It's funny, before free agency started many here thought of all teams that most likely would take a step backwards this year, it was the Philadelphia Eagles.
Now I'm not saying that they haven't improved, because quite obviously they have; but a couple of things to consider.
You can't simply look at a schedule and say a team should be favored to win "X" number of games, and therefore that is their probable won-loss record. If that were the case the NFL would have several 15-1, 16-0, 0-16 and 1-15 teams every year - and that just doesn't happen. Injuries, a letdown, bad luck, 'any given Sunday'; the likelihood of a team winning all the games they are favored to win is very small.
Let's take a look at the last few seasons at how many teams went 13-3 or better:
2010: (2) - (1) 14-2 team; (1) 13-3 team
2009: (3) - (1) 14-2; (2) 13-3
2008: (1) - (1) 13-3
2007: (4) - (1) 16-0; (3) 13-3
2006: (3) - (1) 14-2; (2) 13-3
2005: (3) - (1) 14-2; (2) 13-3
Five teams in six seasons have gone 14-2 or better. That works out to a 2.6% chance of a team having 14 or more wins. Ten more (5.2%) have gone 13-3. That's a total of 15 in six seasons - an average of just two and a half per year.

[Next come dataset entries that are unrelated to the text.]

First-principles data

## an isolated pair of neutral Br and Re atoms, lowest electronic state found, head-on collision, by centre-of-mass energy
scalar-relativistic MP2 results
remark: not checked against measurements; lacks spin-orbit coupling, which matters here
minimum approach distance at an energy of 1 eV: 1.877 angstrom
minimum approach distance at an energy of 3 eV: 1.801 angstrom
minimum approach distance at an energy of 10 eV: 1.644 angstrom
minimum approach distance at an energy of 30 eV: 1.429 angstrom
minimum approach distance at an energy of 100 eV: 1.165 angstrom

## clean Si(001)-2×1, strained by −3.0% in its plane, reaction Si2H6(g) → Si2H5* + H* (dissociative adsorption) at the two atoms of one dimer (bare Si and bare Si), 2.22 nm² cell
HSE06-D3(BJ)//r2SCAN+rVV10 results
remark: not checked against measurements
E_ads before reaction (negative = bound): -0.84 eV
energy change on going from the separated reactants to the product: -2.71 eV

## the aqueous oxidation of the In-As bond of In(OH)2(H2O)-AsH2 (a cluster model of InAs) by H2O2, 3 further explicit waters, etchant at 1 mol/L, multistep oxidation
r2SCAN-D4/SMD//B3LYP-D4 results
remark: this method missed its lab check; includes the metal's uptake of water; the metal may hold too few waters
G(reactant complex) − G(separated reactants) at 25 °C: -23.3 kJ/mol
Gibbs energy of the first transition state relative to the separated reactants (As-O forms, O-O breaks and 2 H transfers, 25 °C): 50.6 kJ/mol
Gibbs energy of the first intermediate relative to the separated reactants (with the bond whole and no new group other than water on the metal after the oxidant has split, 25 °C): -257.4 kJ/mol
relative Gibbs energy of TS2 (2 H transfers, 25 °C, separated reactants = 0): -258.2 kJ/mol
Gibbs energy of the second intermediate relative to the separated reactants (with the bond whole and no new group other than water on the metal after the oxidant has split, 25 °C): -272.0 kJ/mol
free energy at 25 °C of the third activated complex (cleavage of the In-As bond) with the separated reactants taken as zero: -242.7 kJ/mol

## monoclinic InGaZnO₄ (indium gallium zinc oxide) (space group P2/m), Mg–Al complex (Mg(Zn)–Al(Zn)), host with row-type Ga–Zn order, defect in charge state q = +1
r2SCAN meta-GGA results
atoms-in-molecules (AIM) charge of one oxygen atom 3.3 Å from the defect's center: -1.45 e
partial charge q from Bader analysis of one O atom 3.5 Å away from the defect center, the lower in signed value of 2 types there: -1.37 e
net Bader charge of one oxygen atom located 3.5 Å from the center of the defect, for the higher-valued of 2 kinds of site there: -1.30 e
average partial charge from Bader analysis of 2 zinc atoms 3.6 Å away from the defect center: 1.33 e
average partial charge from Bader analysis of 3 gallium atoms 4.3 Å away from the defect center: 1.93 e
atoms-in-molecules (AIM) charge of one oxygen atom 4.8 Å from the defect's center: -1.30 e

## adsorbed Ti(NH)Cl₄ on N/Ti-terminated TiN(100)
rev-vdW-DF2 results
N-H bond length of the adsorbed species: 1.02 angstrom

## amorphous In-Ga-Zn oxide (In:Ga:Zn = 5:1:6), In atom (with a share of the trapped electrons; neighbours O at 2.11, 2.14, 2.22 and 2.28 Å; nearest metal In at 3.09 Å; 3.44 Å from the defect) at interstitial H (charge -1; as a hydroxyl; nearest metals In at 2.5 Å, In at 2.6 Å, Zn at 2.6 Å, Zn at 2.7 Å and In at 2.9 Å)
r2SCAN meta-GGA results
remark: a learned potential made the glass; it may ionize in a larger cell; metals trap two of the electrons, and in HSE06 such forms are almost never as stable as charge +1; includes a lasting rearrangement of the glass
sphere-projected s population difference for the same atom (defective minus defect-free): 0.06

## gas-phase DEA pathway from SnCl₃(NiPr₂) to the fragment anion NiPr₂⁻ and its neutral counterpart SnCl₃
ωB97M-V//ωB97X-D3(BJ) results
remark: not checked against measurements
thermodynamic threshold (T = 0 K): 1.81 eV

## polar orthorhombic (Pca21) HfO2 with Mg on 3.12% of the cation sites and compensating vacancies on 1.56% of the O sites, (111) film at +2% biaxial strain, one quasi-random Hf31MgO63 cell, uniform polarization reversal with the polar and spacer layers swapping roles
r2SCAN+rVV10 results
remark: this method missed its lab check; another path to the same state is lower; real films switch at far lower fields
intrinsic coercive field from the maximum slope of the switching path, forward: 13.7 MV/cm
theoretical intrinsic coercivity from the steepest slope of the polarization-reversal path, backward: 11.9 MV/cm

## aqueous [Mn(HPO4)(H2O)5], octahedral, sextet, ligand bound by 1 phosphoryl O, protonated at phosphoryl O; ligand, in any protonation state: phosphate
B3LYP-D4/C-PCM with no outer waters results
bond length from Mn to the ligand's phosphoryl O: 2.086 Å
min. Mn–water bond length: 2.229 angstrom
longest Mn–OH2 bond length: 2.262 angstrom

## Y/Ta co-substituted Pca2₁ HfO₂ (Y on 6.25% of cation sites, Ta on 6.25% of cation sites), zero stress, single Hf₂₈Y₂Ta₂O₆₄ SQS, lowest-energy unconstrained switching path found, 32 f.u. reversed
DFT-LDA results
remark: not checked against measurements
ΔEsw (switching barrier): 56.4 meV per formula unit

## free-standing (01-11) film of 6 cation layers cut from hexagonal (P-3m1) La2O3, indexed on a 3.9 × 3.9 × 6.1 Å cell, 2×1 cell, with 3 × (O replaced by NH) on each face per 55 Å² cell
LDA on r2SCAN+rVV10 geometries results
remark: not checked against measurements
surface energy σ (mean of both faces, relative to the crystal and free NH3 and H2O at 0 K): 2.14 J/m^2
energy relative to the bulk hexagonal (P-3m1) phase and free NH3 and H2O at 0 K: 608.3 meV per cation
E(products) − E(reactants) per O replaced by NH when the bare slab reacts with NH₃ and liberates H₂O: 1.459 eV

## gas-phase DEA pathway from TaF(OH) to the fragment anion OH⁻ and its neutral counterpart TaF
r2SCAN-D4//ωB97X-D3(BJ) results
remark: not checked against measurements; a ground state's spin is unsure
thermodynamic threshold (T = 0 K): 4.20 eV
Within DFT-LDA, Co<sub>2</sub>SSe in I-42d, No. 122 is found to have a DOS near E<sub>F</sub> (about ±0.2 eV) of 0.997 states/eV per atom.
SnCd<sub>2</sub>STe<sub>2</sub> in Imm2, No. 44 was studied in DFT (PBEsol), where its DOS near E<sub>F</sub> (about ±0.2 eV) equals 0.208 states/eV per atom.
La<sub>2</sub>Pd<sub>4</sub>Pt<sub>2</sub>In in C2/m, No. 12 was studied in HSE06 hybrid DFT, where its DOS near E<sub>F</sub> (about ±0.2 eV) equals 0.319 states/eV per atom.
V2ReS6 in Cm (on the lattice of Ta2ReS6) was studied in rev-vdW-DF2, where its DOS near E<sub>F</sub> (about ±0.2 eV) equals 0.447 states/eV per atom.
MoNi4 in I4/m (+1% biaxial strain in the (110) plane) was studied in DFT (PBEsol), where its DOS near E<sub>F</sub> (about ±0.2 eV) equals 1.046 states/eV per atom, its ΔE vs. the undeformed cell equals 2.409 meV/atom and its avg. in-plane stress (+ = tension) equals 3.474 GPa.
Hf<sub>2</sub>TaPdSi<sub>4</sub> in Pmm2, No. 25 was studied in r²SCAN-L, where its DOS near E<sub>F</sub> (about ±0.2 eV) equals 0.551 states/eV per atom.
AgCuZnGeTe4 in I-4 (-2% biaxial strain in the (001) plane) was studied in DFT (PBEsol), where its DOS near E<sub>F</sub> (about ±0.2 eV) equals 0.115 states/eV per atom, its ΔE vs. the undeformed cell equals 4.078 meV/atom and its avg. in-plane stress (+ = tension) equals -1.168 GPa.
Ru4Mo3 in I4/mmm (on the lattice of W4Mo3) was studied in DFT (PBEsol) (remark: doubtful), where its DOS near E<sub>F</sub> (about ±0.2 eV) equals 1.247 states/eV per atom.
La<sub>2</sub>AgGa in Fm-3m, No. 225 was studied in optB86b-vdW, where its DOS near E<sub>F</sub> (about ±0.2 eV) equals 1.098 states/eV per atom and its mean magnitude of the group velocity on the Fermi surface equals 2.718 10⁵ m/s.
Pt<sub>4</sub>Au<sub>3</sub> in R3, No. 146 (same cell size and shape as Pt<sub>4</sub>Cu<sub>3</sub>) was studied in r2SCAN meta-GGA, where its DOS near E<sub>F</sub> (about ±0.2 eV) equals 0.730 states/eV per atom.
Ti5VAlC3 in R3m was studied in r2SCAN meta-GGA, where its DOS near E<sub>F</sub> (about ±0.2 eV) equals 0.521 states/eV per atom, its electron spin polarization in an energy window around E<sub>F</sub> equals 48.01 % and its maximum local spin moment equals 1.322 μ_B.
Within DFT-LDA, NiFe in P42/mmc (started as Pmmm) is found to have a DOS near E<sub>F</sub> (about ±0.2 eV) of 0.878 states/eV per atom, an electron spin polarization in an energy window around E<sub>F</sub> of -40.71 % and a maximum local spin moment of 2.561 μ_B. Experimentally, NiFe (alloy, Fm-3m) has an ordered moment of 2.6 μB (for Fe, neutron diffuse scattering).
Y<sub>3</sub>PSb<sub>2</sub> in P-3m1, No. 164 was studied in r2SCAN meta-GGA, where its DOS near E<sub>F</sub> (about ±0.2 eV) equals 0.130 states/eV per atom.
TaV<sub>2</sub>CrN<sub>4</sub> in R3m, No. 160 was studied in DFT (PBEsol) (remark: doubtful), where its DOS near E<sub>F</sub> (about ±0.2 eV) equals 0.547 states/eV per atom, its electron spin polarization in an energy window around E<sub>F</sub> equals -22.64 % and its maximum local spin moment equals 1.754 μ_B.
SrAu<sub>2</sub>Ga<sub>2</sub> in P4/nmm, No. 129 (external pressure of 1 GPa) was studied in HSEsol+SOC, where its DOS near E<sub>F</sub> (about ±0.2 eV) equals 0.348 states/eV per atom.
Ba2Ag4InGe3 in P-4m2 was studied in HSE03, where its DOS near E<sub>F</sub> (about ±0.2 eV) equals 0.438 states/eV per atom.
Y<sub>2</sub>Sb in P4/nmm, No. 129 was studied in vdW-DF-cx, where its DOS near E<sub>F</sub> (about ±0.2 eV) equals 0.779 states/eV per atom, its G<sub>VRH</sub> equals 38.28 GPa, its modulus of elasticity (Hill average) equals 96.40 GPa, its C11 equals 104.7 GPa, its C12 equals 48.36 GPa and its C13 equals 36.67 GPa.
CaPt<sub>2</sub>Au<sub>4</sub> in I4/mmm, No. 139 (under uniaxial strain of +2.4% in the [110] direction) was studied in DFT-LDA, where its DOS near E<sub>F</sub> (about ±0.2 eV) equals 0.412 states/eV per atom.
Within rev-vdW-DF2, BaMnAs in P4/nmm is found to have a DOS near E<sub>F</sub> (about ±0.2 eV) of 0.666 states/eV per atom, an electron spin polarization in an energy window around E<sub>F</sub> of -33.97 % and a maximum local spin moment of 1.931 μ_B.
Within r2SCAN meta-GGA, Ti<sub>6</sub>In<sub>2</sub>N in P-3m1, No. 164 (external pressure of 3 GPa) is found to have a DOS near E<sub>F</sub> (about ±0.2 eV) of 1.054 states/eV per atom.
MoCu3 in Pm-3n was studied in DFT (PBEsol), where its DOS near E<sub>F</sub> (about ±0.2 eV) equals 0.724 states/eV per atom, its electron spin polarization in an energy window around E<sub>F</sub> equals -19.00 %, its maximum local spin moment equals 1.757 μ_B and its relative energy vs. the Pmmn polymorph equals 226.9 meV/atom.
Within DFT-LDA, WCo<sub>7</sub> in Fm-3m, No. 225 (-1% (001) biaxial strain) is found to have a DOS near E<sub>F</sub> (about ±0.2 eV) of 1.276 states/eV per atom, an electron spin polarization in an energy window around E<sub>F</sub> of -17.64 %, a maximum local spin moment of 1.557 μ_B, a spin-orbit-induced magnetic anisotropy energy (positive for an easy axis) of 0.026 meV/atom, a K<sub>u</sub> of 0.401 MJ/m³ and a M<sub>orb</sub> for the most magnetic atomic species of 0.045 μ_B.
Ti<sub>3</sub>Mo<sub>4</sub> in I4/mmm, No. 139 (external pressure of 2.5 GPa) was studied in r²SCAN+SOC, where its DOS near E<sub>F</sub> (about ±0.2 eV) equals 0.993 states/eV per atom.
Within DFT (PBEsol), NbRuCo<sub>4</sub> in F-43m, No. 216 (-0.75% (111) biaxial strain) is found to have a DOS near E<sub>F</sub> (about ±0.2 eV) of 1.383 states/eV per atom, an electron spin polarization in an energy window around E<sub>F</sub> of -38.79 %, a maximum local spin moment of 1.321 μ_B, a spin-orbit-induced magnetic anisotropy energy (positive for an easy axis) of 0.002 meV/atom, a K<sub>u</sub> of 0.021 MJ/m³ and a M<sub>orb</sub> for the most magnetic atomic species of 0.064 μ_B.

Yet people are so confident of the team that opponents seemed to have figured out as the year went on, that last on the first round, is going to win 14, or more in 2011? And let's not forget that money of the teams on that list were not expected to do that well; the number of teams people predicted to win 13, 14 or more games, and those teams actually doing that is ridiculously small.
And as for the odds of going 16-0, here's a couple of thoughts. First, it's only happened once since the NFL went to a 16-game schedule 33 years ago. Second, an NFL team having an undefeated regular season almost never happened even when there was no salary cap; it happens on average about once every thirty years! 1942 was the last time it occurred prior to the Dolphins doing it in 1972, so enough with this nonsense about predicting (i.e., expecting) an undefeated season - regardless of what team it is that is being discussed. You may as well be predicting Megan Fox (oops, make that her replacement, Rosie Huntington-Whitely) will not only be at you corner pub next Friday night, but she'll go home and spend the weekend with you.
It's not that 13-3 or 14-2 never happen; it's just that they so seldom happen I don't understand why that would be expected, which is what a prediction is.